Something that already confuses some people is that the MVP is not an award for the best, but for the most valuable player in the regular season. Then, arrives the question: What does it mean to be more valuable?

It means the player with the biggest positive impact on its team. That means that the team’s performance is also a variable that influences this individual award, since it has to have a good record to corroborate this impact. For that, the team has to have a good support roster to help the MVP, since he can’t win every game by himself. However, the roster can’t be that good, because in this case they wouldn’t need the MVP to get to a good seed.

You can already notice how confusing and subjective this award is.

With this in mind, I decided to apply Machine Learning techniques to observe the patterns in the MVP’s choice logic, verifying which are the most important statistics in this choice, and if it would be possible to create a model that, in the end of the 2022–23 regular season, could predict the MVP before the official result is released.

All the code and data used are available on GitHub.

This text is a translation of the original article written in Portuguese, available here.

Understanding the problem

Before anything, it is important to understand how the voting system of the award works, to approach the data the best way possible.

We want the answer to the question: Who is going to be the NBA MVP?
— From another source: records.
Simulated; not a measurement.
{"formula": "RbNdTe2", "space_group": "R-3m", "property": "Seebeck coefficient against doping and temperature", "of": {"carriers": "electrons"}, "method": {"name": "Boltzmann equation at a constant relaxation time, on r²SCAN's bands with spin–orbit coupling and without rVV10", "program": "VASP 6.6.1 and BoltzTraP2 26.3.1", "known_error": "In our only tests with gaps over 1 eV in r²SCAN, on three oxides and TiCoSb, whose gaps reach 2.2 eV, it fell short of all 14 measured coefficients, typically by a third."}, "notes": ["The bands are VASP's, with its own PAW files, since our DFT code can't give spin–orbit coupling with the PAW files that we made to hold 4f in the core. So their gap without the coupling can differ from the ground state's.", "BoltzTraP2 interpolated the bands from 176 k-points that symmetry leaves distinct, and misses further points near the edges by about 1 meV.", "Each mass is that of one parabolic band with as many electrons and the same conductivity or Seebeck coefficient.", "The values without an axis are for grains of all orientations side by side.", "While one sign of carrier conducts, the coefficient depends on how the relaxation time changes with energy, and not on its length. The second set of values has scattering in proportion to the density of states, which in doped crystals missed measurements by more, nearly always falling short, and sometimes had the wrong sign.", "The highest power factor is sought among the dopings of 10¹⁷ to 10²¹ per cm³ that give the coefficient the carriers' own sign, and leave the Fermi level within 0.5 eV of the gap.", "Doping only moves the Fermi level in the static crystal's bands, which is crude at 10²¹ per cm³. Phonon drag and polarons are left out, and whether the crystal can be so doped or so heated isn't calculated.", "The remaining notes are on the crystal's structure and ground state.", "Nd is calculated as trivalent, with its 4f electrons held in the core, so their moment and levels are left out. Its PAW file is pslibrary's, regenerated with an added f projector that was set by agreement with VASP.", "The gap in r²SCAN+rVV10 is typically 20 to 30% too narrow, by our tests.", "With spin–orbit coupling a gap in r²SCAN+rVV10 is usually too narrow, so it needn't be nearer the real one than the gap without.", "The ground state's values with spin–orbit coupling are our DFT code's without it, plus the changes that VASP finds in r²SCAN, since our DFT code can't add it with our PAW files that hold 4f electrons in the core."], "caution": "Some of these results are doubtful; see the notes after them.", "structure": {"cell": {"a": 4.608, "c": 25.35}, "sites": [["Rb", "3a", 0, 0, 0], ["Nd", "3b", 0, 0, 0.5], ["Te", "6c", 0, 0, 0.2361]], "relaxed_in": "r²SCAN+rVV10", "starting_structure": "a measured one from the Crystallography Open Database"}, "values": {"net_doping_per_cm3": [1e+18, 1e+19, 1e+20, 1e+21], "seebeck_coefficient_microvolt_per_K": {"300 K": [-529, -332, -151, -44], "600 K": [-623, -425, -234, -85], "900 K": [-677, -481, -287, -118]}, "seebeck_coefficient_with_scattering_by_density_of_states_microvolt_per_K": {"300 K": [-475, -280, -109, -17], "600 K": [-566, -369, -180, -43], "900 K": [-614, -422, -229, -72]}, "seebeck_coefficient_by_axis_microvolt_per_K": {"a": {"300 K": [-530, -333, -153, -48], "600 K": [-626, -429, -238, -91], "900 K": [-683, -487, -293, -125]}, "c": {"300 K": [-525, -328, -147, -29], "600 K": [-610, -412, -219, -54], "900 K": [-653, -455, -259, -78]}}, "conductivity_over_relaxation_time_1e18_per_ohm_m_s": {"300 K": [0.056, 0.56, 5.5, 47], "600 K": [0.053, 0.53, 5.2, 45], "900 K": [0.049, 0.49, 4.8, 43]}, "conductivity_over_relaxation_time_by_axis_1e18_per_ohm_m_s": {"a": {"300 K": [0.066, 0.66, 6.4, 57], "600 K": [0.062, 0.62, 6.2, 56], "900 K": [0.06, 0.59, 5.9, 55]}, "c": {"300 K": [0.038, 0.38, 3.6, 25], "600 K": [0.033, 0.33, 3.2, 22], "900 K": [0.028, 0.28, 2.7, 20]}}, "undoped_seebeck_coefficient_microvolt_per_K": {"900 K": -114}, "undoped_seebeck_coefficient_with_scattering_by_density_of_states_microvolt_per_K": {"900 K": 355}, "undoped_seebeck_coefficient_by_axis_microvolt_per_K": {"a": {"900 K": -49}, "c": {"900 K": -537}}, "undoped_conductivity_over_relaxation_time_1e18_per_ohm_m_s": {"900 K": 0.003}, "undoped_conductivity_over_relaxation_time_by_axis_1e18_per_ohm_m_s": {"a": {"900 K": 0.0038}, "c": {"900 K": 0.0012}}, "undoped_carriers_of_each_sign_per_cm3": {"900 K": 3.2e+16}, "fermi_level_above_the_conduction_band_bottom_eV": {"300 K": [-0.09, -0.03, 0.05, 0.24], "600 K": [-0.25, -0.12, 0.01, 0.23], "900 K": [-0.42, -0.24, -0.05, 0.21]}, "conductivity_mass_in_electron_masses": {"300 K": [0.5, 0.5, 0.51, 0.6], "600 K": [0.53, 0.54, 0.55, 0.63], "900 K": [0.57, 0.57, 0.58, 0.65]}, "seebeck_mass_in_electron_masses": {"300 K": [1.3, 1.3, 1.3, 1.5], "600 K": [1.4, 1.4, 1.4, 1.5], "900 K": [1.4, 1.4, 1.4, 1.5]}, "highest_power_factor_over_relaxation_time_1e10_W_per_m_K2_s": {"300 K": 13, "600 K": 36, "900 K": 61}, "doping_at_that_power_factor_per_cm3": {"300 K": 1e+20, "600 K": 4e+20, "900 K": 7e+20}, "seebeck_coefficient_at_that_power_factor_microvolt_per_K": {"300 K": -131, "600 K": -132, "900 K": -144}, "gap_of_these_bands_eV": 1.28}, "ground_state": {"method": "r²SCAN+rVV10", "program": "our DFT code", "energy_above_hull_meV_per_atom": 0, "magnetic_order_without_4f_moments": "none"}, "notes_on_the_results": {"notes": ["The bands have a gap of 1.28 eV, against a gap of 1.57 eV without spin–orbit coupling. The 4f electrons of Nd are held in the core. That leaves out their moments, which would scatter the carriers, and their levels, which may lie in the gap and trap them.", "Within 0.3 eV of their bottom, the conduction bands have minima at the zone-boundary point k = (0, 0.5, 1) (3 valleys). Here k is in the reciprocal axes of the conventional cell. Valleys with a barrier of under 15 meV between them count as one.", "The undoped values hang on the gap, and the coefficient above all on the assumption that electrons and holes have the same relaxation time. At 900 K the two sets disagree even in its sign, so the bands alone don't settle it. At 900 K they hold only for a perfect crystal, since a real one's defects can outnumber so few carriers. At 300 and 600 K the gap is too wide for the sums to give them.", "The remaining notes are on the crystal's structure and ground state.", "The ground state's band edges weren't searched for again with spin–orbit coupling, so its gap with that may be too wide."]}, "run_times": {"this_property": ["VASP, r²SCAN single point, 2 runs (4 atoms): 20 s (32 k-points, light settings) and 63 s (196 k-points) on 4 vCPUs (AMD EPYC).", "VASP, r²SCAN single point with band energies (4 atoms, 64 k-points, bands at 63 k-points): 94 s on 4 vCPUs (AMD EPYC).", "VASP, r²SCAN+SOC single point with band energies, 3 runs (4 atoms, 64 k-points): from 2.6 min (bands at 35 k-points) to 4.4 min (bands at 111 k-points) on 16 vCPUs (Intel Xeon), summing to 10 min.", "BoltzTraP2, band interpolation and Boltzmann transport (4 atoms, 6 bands, 176 irreducible k-points): 7 s on 4 vCPUs (AMD EPYC).", "BoltzTraP2, band interpolation and search for valleys (4 atoms, 6 bands, 176 irreducible k-points): 5 s on 4 vCPUs (AMD EPYC).", "Together these used 3.0 vCPU-hours."]}}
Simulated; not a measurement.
{"formula": "NiRh6Zn", "space_group": "C2/m", "property": "relaxed structure and formation energy", "method": {"name": "r²SCAN", "program": "dft", "known_error": "On magnetic metals in our tests, it missed measured formation enthalpies by 0.08 eV per atom and volumes by 2% on average. Its competing phases and elements may have used any of our builds. Put on one zero, their energies agreed within 0.13 meV per atom in nine of ten, but about one magnetic run in fifty ended in another state."}, "notes": ["A learned potential took the relaxation's first steps, and DFT finished it. No distortion of lower symmetry was looked for, except any that an order of spins or orbitals brings, so the crystal may be unstable against one.", "The hull is built from a list of measured and predicted phases of these elements, in the same method. Most of those were relaxed by a learned potential and then loosely by DFT, which in a few left the potential's cell as it was.", "In our tests the cohesive energies of 22 transition metals missed by 0.4 eV per atom on average, and a compound carries its elements' errors in proportion.", "The states at the Fermi level are averaged over about 0.1 eV.", "A label such as Rh1 counts that element's sites, in the structure's order.", "The formation energy is relative to ferromagnetic fcc Ni, fcc Rh and hcp Zn.", "Our list of phases has no other structure of this formula, so none was compared.", "r²SCAN can give a metal moments that are too large, or that the real one lacks, and can choose the wrong order."], "structure": {"cell": {"a": 8.415, "b": 3.763, "c": 7.534, "beta": 116.61}, "sites": [["Ni", "2a", 0, 0, 0], ["Rh", "4i", 0.25, 0, 0.3737], ["Rh", "4i", 0.2492, 0, 0.8755], ["Rh", "4i", 0.4991, 0, 0.7561], ["Zn", "2c", 0, 0, 0.5]], "relaxed_in": "r²SCAN", "before_relaxation": {"source": "a calculated one from the Alexandria database", "space_group": "C2/m", "cell": {"a": 8.52, "b": 3.807, "c": 7.628, "beta": 116.59}, "sites": [["Ni", "2a", 0, 0, 0], ["Rh", "4i", 0.2497, 0, 0.3734], ["Rh", "4i", 0.2499, 0, 0.8759], ["Rh", "4i", 0.4993, 0, 0.7558], ["Zn", "2c", 0, 0, 0.5]]}}, "values": {"formation_energy_eV_per_atom": -0.087, "energy_above_hull_meV_per_atom": 22, "cohesive_energy_eV_per_atom": 4.93, "band_gap_eV": 0.0, "states_at_fermi_level_per_eV_per_atom": 0.86, "unenhanced_sommerfeld_coefficient_mJ_per_K2_per_mol_of_atoms": 2.03, "density_g_per_cm3": 11.55, "volume_Å3_per_atom": 13.33, "magnetic_order": "ferromagnetic", "kind_of_order_is_decided_in_this_method": true, "net_moment_μB_per_formula_unit": 1.74, "dimensions_of_bonding": 3, "is_polar": false, "nearest_neighbours_Å": {"Ni–Rh": 2.63, "Rh–Rh": 2.63, "Rh–Zn": 2.66}, "neighbours": {"Ni": "12 Rh (4 at 2.63, 4 at 2.65 and 4 at 2.66 Å) [cuboctahedron]", "Rh1": "1 Ni at 2.65 Å, 8 Rh at 2.66 to 2.70 Å and 3 Zn (2 at 2.66 and 1 at 2.67 Å) [cuboctahedron]", "Rh2": "8 Rh (2 at 2.63, 2 at 2.65 and 4 at 2.66 Å), 3 Ni (1 at 2.65 and 2 at 2.66 Å) and 1 Zn at 2.66 Å [cuboctahedron]", "Rh3": "2 Ni at 2.63 Å, 8 Rh at 2.63 to 2.70 Å and 2 Zn at 2.70 Å [cuboctahedron]", "Zn": "12 Rh (6 at 2.66, 2 at 2.67 and 4 at 2.70 Å) [cuboctahedron]"}, "shortest_distances_of_other_pairs_Å": {"Ni–Ni": 3.76, "Zn–Zn": 3.76, "Ni–Zn": 3.77}, "lowest_mixture_of_other_formulas": [{"formula": "Rh", "share_of_atoms": 0.594}, {"formula": "RhZn", "space_group": "Pm-3m", "share_of_atoms": 0.25, "formation_energy_eV_per_atom": -0.436, "structure_is_from": "the Materials Project"}, {"formula": "Ni4Rh", "space_group": "I4/m", "share_of_atoms": 0.156, "formation_energy_eV_per_atom": -0.002, "structure_is_from": "Alexandria"}], "energy_above_that_mixture_meV_per_atom": 22}, "run_times": {"relaxation_and_ground_state": ["The learned potential PET-OMat, first guess at the structure, which DFT may not use (8 atoms): 13 s on 4 vCPUs (AMD EPYC).", "r²SCAN single point, 2 runs (8 atoms): 13 s (450 k-points, light settings) and 14 s (100 k-points, spin-polarised) on 4 vCPUs (AMD EPYC).", "r²SCAN single point, 14 runs (spin-polarised): from 9 s (8 atoms, 450 k-points, light settings) to 2.7 min (32 atoms, 168 k-points, light settings) on 16 vCPUs (AMD EPYC), summing to 7.2 min.", "r²SCAN relaxation, 2 runs (spin-polarised): 23 s (8 atoms, 400 k-points, 5 steps) and 42 s (16 atoms, 507 k-points, 4 steps) on 16 vCPUs (AMD EPYC).", "r²SCAN single point with band energies (8 atoms, 1,014 k-points, bands at 588 k-points, spin-polarised): 40 s on 16 vCPUs (AMD EPYC).", "Together these used 2.4 vCPU-hours."]}}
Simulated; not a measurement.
{"formula": "Mg2VN3", "space_group": "Cmc2_1", "property": "dielectric response", "method": {"name": "r²SCAN perturbation theory, at 0 K", "program": "dft", "known_error": "In our tests against measurements, in r²SCAN, electronic permittivities over 5, in transition metals' compounds, were typically 16% too high (12 crystals), and static ones under 20 in those compounds were 13% off (10, mostly measured at room temperature)."}, "notes": ["The indices and the reflectance, at normal incidence, hold well below the gap and above the vibrations, and the polarisability is by Clausius and Mossotti's relation. A single permittivity is a mean over directions, and the single index and the reflectance follow from the mean electronic permittivity. The principal indices are listed lowest first, and the birefringence is their spread.", "Tensors have x along a and y in the plane of a and b, and a Born tensor is that of the atom at its site's listed position, with a row for each direction of the field. An element's sites are numbered in the structure's order.", "The listed frequencies are harmonic, at Γ and transverse, with each degenerate set given once. Stability away from Γ wasn't calculated.", "The static permittivity is for a cell that keeps its shape, so it leaves out any part from a piezoelectric strain.", "The remaining notes are on the crystal's structure and ground state.", "The gap in r²SCAN is typically 20 to 30% too narrow, by our tests."], "caution": "Some of these results are doubtful; see the notes after them.", "values": {"static_permittivity": 11.9, "electronic_permittivity": 5.69, "ionic_permittivity": 6.19, "refractive_index": 2.39, "principal_refractive_indices": [2.338, 2.369, 2.447], "birefringence": 0.109, "reflectance_below_the_gap": 0.167, "electronic_polarisability_Å3_per_formula_unit": 10.5, "static_permittivity_tensor": [[10.8, 0, 0], [0, 10.4, 0], [0, 0, 14.4]], "electronic_permittivity_tensor": [[5.61, 0, 0], [0, 5.47, 0], [0, 0, 5.99]], "born_charges_e": [{"site": "Mg", "mean": 2.14, "tensor": [[2.22, 0.49, 0.19], [-0.36, 2.09, -0.17], [-0.17, 0.13, 2.11]]}, {"site": "V", "mean": 3.7, "tensor": [[3.56, 0, 0], [0, 3.42, -1.11], [0, 0.99, 4.13]]}, {"site": "N1", "mean": -2.82, "tensor": [[-0.89, 0, 0], [0, -3.04, 1.27], [0, 1.45, -4.53]]}, {"site": "N2", "mean": -2.58, "tensor": [[-3.55, 0.93, -0.54], [1.43, -2.28, 0.46], [-0.32, 0.1, -1.91]]}], "infrared_active_frequencies_cm-1": [205, 261, 274, 285, 295, 333, 351, 356, 369, 382, 388, 437, 442, 465, 499, 543, 549, 565, 584, 627, 651, 690, 767, 855, 871], "permittivity_that_each_adds": [0.0, 0.0, 0.72, 0.09, 0.0, 0.21, 0.31, 0.15, 0.18, 0.1, 0.19, 0.41, 0.73, 0.05, 0.02, 0.14, 0.09, 0.01, 0.24, 0.83, 0.02, 0.92, 0.74, 0.01, 0.02], "other_optical_frequencies_cm-1": [202, 262, 276, 339, 428, 471, 525, 767], "highest_polar_longitudinal_frequency_cm-1": 928}, "structure": {"cell": {"a": 9.849, "b": 5.788, "c": 5.05}, "sites": [["Mg", "8b", 0.1648, 0.1661, 0], ["V", "4a", 0, 0.3361, 0.4943], ["N", "4a", 0, 0.3641, 0.1296], ["N", "8b", 0.1484, 0.1839, 0.5824]], "relaxed_in": "r²SCAN", "starting_structure": "a calculated one from the Materials Project"}, "ground_state": {"method": "r²SCAN", "program": "dft", "energy_above_hull_meV_per_atom": 0, "magnetic_order": "none"}, "notes_on_the_results": {"notes": ["The k-mesh may be coarse for the vibrations. It wasn't refined further, since a small error in their forces would change the static permittivity by under 4%.", "Of the 6.19 that the ions add to the mean permittivity, 0.92 comes from the vibration at 690 cm⁻¹ (kinetic energy 74% N and 26% V), 0.83 from that at 627 cm⁻¹ (88% N and 12% V) and 0.74 from that at 767 cm⁻¹ (73% N and 27% V). The lowest vibration that adds 0.1 or more is at 274 cm⁻¹ (58% Mg and 34% V), and adds 0.72. The polar vibrations' mean frequency, weighted by what each adds and taken over inverse squares, is 435 cm⁻¹.", "The lowest optical vibration's kinetic energy is 49% Mg, 30% N and 21% V, and the highest one's 89% N and 11% V."]}, "run_times": {"this_property": ["r²SCAN DFPT Γ-point phonons, permittivity and Born charges with their ground state (12 atoms, 96 k-points, further k-points of its own for the field's response): 87 s on 4 vCPUs (Intel Xeon Platinum 8175M)."]}}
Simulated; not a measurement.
{"fragment": "cyclo[CH2CH2CH2CH2CH]", "formula": "C5H9", "face": "CsCl-type RuSi(110)", "about": "Part of a network of reactions for the thermal atomic layer deposition of RuSi on itself. The slab was cut from the crystal at rev-vdW-DF2's lattice (a = 2.931 Å), and is 6.3 Å thick, with its lowest 50% of atoms held and Ru and Si outermost. In rev-vdW-DF2 it had the lowest surface energy of 8 endings of 5 low-index faces that aren't polar, each in its smallest cell, at chemical potentials midway between those of the film's equilibria with its two neighbouring solids. In rev-vdW-DF2's tests of this slab with Cl, CO and an adatom, a finer k-mesh than the energies' moved an energy of adsorption by up to 0.03 eV (1.5%), a wider cell (where the site was the same) by 0.02 eV (1.1%), and more held layers by 0.04 eV (2.2%), where the percentages are of those energies' mean size. The film is taken to be this form of the crystal, though it may grow in another, or be amorphous.", "method": "Plane-wave PAW DFT. rev-vdW-DF2 made the structures and vibrations, from starts that learned potentials proposed, and r²SCAN+rVV10, optB88-vdW and RPBE are single points on those structures. optB88-vdW is close kin to rev-vdW-DF2, so their agreement shows little, and RPBE has no dispersion, so it binds large fragments too weakly. A star marks what is adsorbed. Each fragment is alone in its cell on a clean face, where a film that grows is crowded and rough. Energies are electronic, with no zero-point energy unless they say so. The slab is Ru32Si32, with its lowest 32 atoms held, in a cell of 0.97 nm² by 25 Å, with a dipole correction. Its k-mesh is 2×2 shifted for structures and 3×3 for energies, which are extrapolated from a Gaussian smearing of 0.2 eV. Each energy had a search for lower electronic states. rev-vdW-DF2's also tested for a magnet, and the other methods have spin only where it found one. Free molecules and solids were relaxed in rev-vdW-DF2 too, in cells and meshes of their own, and each method has one cutoff for them and the slab. Atoms count as bonded within 1.22 times the sum of their covalent radii plus 0.1 Å, and hollows of different stacking aren't told apart.", "search": "The learned potential PET-MAD relaxed 112 starts, which were made by docking it at random sites. It then tried 96 changes to the lowest. Another learned potential relaxed 144 more starts. DFT relaxed 5 of the proposed structures.", "known_errors": ["Against 9 binding energies of H, O and small molecules on Ru, Rh and Ir, derived from measurements, the mean absolute error was 0.33 eV (29% of the mean size) in rev-vdW-DF2, 0.49 (43%) in r²SCAN+rVV10, 0.33 (29%) in optB88-vdW and 0.29 (25%) in RPBE. In rev-vdW-DF2, all of them were too strong. RPBE's error is mostly that of NH₃ and two alkanes, which it binds too weakly or not at all. In rev-vdW-DF2, 7 differences between them of over 0.2 eV (0.61 on average) were 25% off, and 100% had the right sign. So rev-vdW-DF2 missed our pass mark (0.2 eV and 25%, with differences under 50% off and 85% right in sign). Trends between faces are barely tested. No measured case had a halogen, a precursor or a large ligand, or was on Mo or a compound.", "A random 75 early fragments were searched again, about three times as hard and from another seed. In rev-vdW-DF2 that found a state over 0.1 eV lower (3% of a mean formation energy) in 6 of them, by at most 0.8 eV. The larger ones among them had had about 50 to 65 starts on PET-MAD, where later ones have 112."], "first_starts_that_became_something_else_on_PET-MAD": {"cyclo[CH2CH2CH2CHCH]* + H*": 3}, "formation_energy_eV": {"reaction": "5 CH4(g) → cyclo[CH2CH2CH2CH2CH]* + 5.5 H2(g)", "rev-vdW-DF2": 3.72, "r²SCAN+rVV10": 4.2, "optB88-vdW": 3.58, "RPBE": 5.31, "range": "1.73 eV, 41% of their mean size (0.62 eV without RPBE)", "signs": "agree"}, "in_rev-vdW-DF2": {"bonded": "C to 1 Si", "bonds_to_the_slab_Å": {"C1–Si(s)": [1.95]}, "own_bonds_Å": {"C1–C3": 1.54, "C3–C6": 1.55, "C6–C9": 1.54, "C1–C12": 1.54, "C9–C12": 1.52}, "bader_charge_e": -0.59, "bader_charges_e": {"C1": -0.59, "C3": 0.02, "C6": 0.03, "C9": 0.02, "C12": 0.03}, "work_function_eV": {"clean": 5.14, "with_it": 4.55}, "largest_move_of_a_slab_atom_Å": 0.65, "wavenumbers_cm-1": "50 70 91 130 182 220 282 464 572 670 741 814 869 881 887 905 978 1008 1028 1048 1126 1149 1167 1180 1221 1235 1255 1285 1288 1379 1416 1425 1445 2596 2876 2899 2932 2934 2937 2949 2979 2991", "poses_and_their_eV_above_it_on_the_structures_mesh": [["C to 1 Si", 0.0], ["C to 1 Ru", 0.0], ["C to 1 Si", 0.03], ["C to 1 Ru", 0.08]], "structure_Å": "C1 0.00 0.00 2.60; H2 -1.00 -0.39 2.84; C3 0.24 1.40 3.22; H4 -0.32 1.48 4.16; H5 -0.11 2.22 2.57; C6 1.77 1.48 3.48; H7 1.96 1.73 4.54; H8 2.26 2.26 2.88; C9 2.33 0.08 3.15; H10 2.73 0.08 2.10; H11 3.17 -0.23 3.78; C12 1.12 -0.85 3.20; H13 1.29 -1.81 2.67; H14 0.88 -1.09 4.25; Si(s) 0.03 0.02 0.64"}, "run_times": ["a search for a fragment's poses with the learned potential PET-MAD (78 atoms): 574 s on 16 vCPUs (Intel Xeon).", "relaxations with a learned potential, and not DFT (78 atoms): 22 s on one shared H100.", "rev-vdW-DF2 relaxation of a slab, 6 runs (64 to 78 atoms): 22 to 544 s each on 16 vCPUs (AMD EPYC, Intel Xeon).", "rev-vdW-DF2 single point on a slab, with a search for lower electronic states, 4 runs (64 to 78 atoms): 13 to 572 s each on 16 vCPUs (AMD EPYC, Intel Xeon).", "r²SCAN+rVV10 single point on a slab, with a search for lower electronic states, 2 runs (64 to 78 atoms): 79 to 88 s each on 16 vCPUs (AMD EPYC).", "optB88-vdW single point on a slab, with a search for lower electronic states, 2 runs (64 to 78 atoms): 22 to 36 s each on 16 vCPUs (AMD EPYC).", "RPBE single point on a slab, with a search for lower electronic states, 2 runs (64 to 78 atoms): 19 to 86 s each on 16 vCPUs (AMD EPYC, Intel Xeon).", "rev-vdW-DF2 force constants of an adsorbate by finite differences in the DFT code, 3 runs (78 atoms): 273 to 1,109 s each on 16 vCPUs (AMD EPYC, Intel Xeon)."]}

So, one might think this is a classification problem, where the options are MVP or not-MVP. However, this approach would encounter several problems, since the number of not-MVP players is much bigger than MVP players, making the training and evaluation of the model difficult.

Therefore, we should approach this as a regression problem. But what variable to use as target? Let’s understand how the voting works to decide.

Currently, the voting for the MVP award is made by media members not affiliated with teams or players, where each chooses a vote for first place (10 points), second place (7 points), third place (5 points), fourth place (3 points) and fifth place (1 point).

The player with the most points is chosen as the MVP. However, it is not the total points that we are going to use in the regression, since the number of voters can vary in different years, what changes the total points possible. To eliminate this problem, the variable we will try to predict is the MVP Share.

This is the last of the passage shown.